When Western European artists live and work in China, cultural and artistic differences may be thrown into sharp relief. Oliver Gosling, Aimie Herbert and Carmel Pia have lived for a time in Chongqing, the heart of south-west China. Such an experience may expose the fluidity of identity and the fragility of cultural autonomy; in addition, it may have an accelerated honing effect on the art work produced. But what is most interesting is the teasing out of prescient sensibilities long embedded in the host culture. The three artists represented here trained in Britain in the context of Western Modernism and contemporary art, developing work, however subliminally, within that context. However, from the outset, there has been in each of them a propensity for suggesting a no-mans-land of vast spaces, which may be urban or landscape in feeling, without any sense of place, but which may be ruptured or challenged by things within it. The presence and manipulation of material links all the works and creates tensions between surface and depth, often suggesting a luminous or material darkness.

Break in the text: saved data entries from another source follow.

O 5.379 7.593 2.731
O 9.164 3.167 2.81
O 3.142 10.379 2.927
Zn 3.063 3.769 3.31
O 2.107 7.304 3.295
O 4.597 5.021 3.476
O 5.807 10.708 3.526
O 10.51 5.846 3.693
In 1.542 9.224 3.705
Zn 4.251 0.835 3.822
In 0.082 3.346 3.86
O 10.268 9.051 3.879
Zn 7.717 2.414 3.997
O 0.702 1.252 4.226
O 7.877 5.593 4.265
In 9.951 0.089 4.502
In 5.726 6.623 4.645
In 9.245 7.357 4.689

For the Chinese, especially in the great literati tradition of landscape painting, it has always been clear that images are based on a language of signs, a world in-between, not an imitation of Nature. Space (or voids) plays a vital and significant role. It denotes power in silence; it balances the seen with the unseen. Of course, in such a huge country as China, contemporary art now is multi-faceted. Many Western influences are absorbed (the ‘contemporary’ being largely a Western construct), which mutate according to context. However, the flow has also gone the other way, and Chinese, as well as Japanese, pictorial values have had a significant influence on some developments in Western painting. Such influences are timely when now we face an unprecedented and invasive mass culture. The influences in question are the silences, the pauses, so well perceived in and integral to pictorial language originating in China and reaching apotheosis in Japan.
This exhibition demonstrates a deep connection to such values. They are values that transcend cultural boundaries, and are the unique contribution from China and Japan to pictorial language that can have a profound resonance today. They address needs that can be felt more pressingly in a city such as Chongqing, where the speed of development and technologically driven changes is ratchetted up several notches. For over 3000 years the Chinese and Japanese saw art as a parallel alternative to everyday cares, not a mirror. It was a powerful acknowledgment of the need for balance, not romantic, but part of a process of realignment with the essential aspects of greater Nature to which we belong and on which we depend for our existence. Space is the emotional anchor. Within it motifs and objects tease and challenge the depths. But all motifs are subsumed in the greater space. Space conditions presence; when the space pulls forward, it interrupts the form and suggests ‘Intervals of Silence’.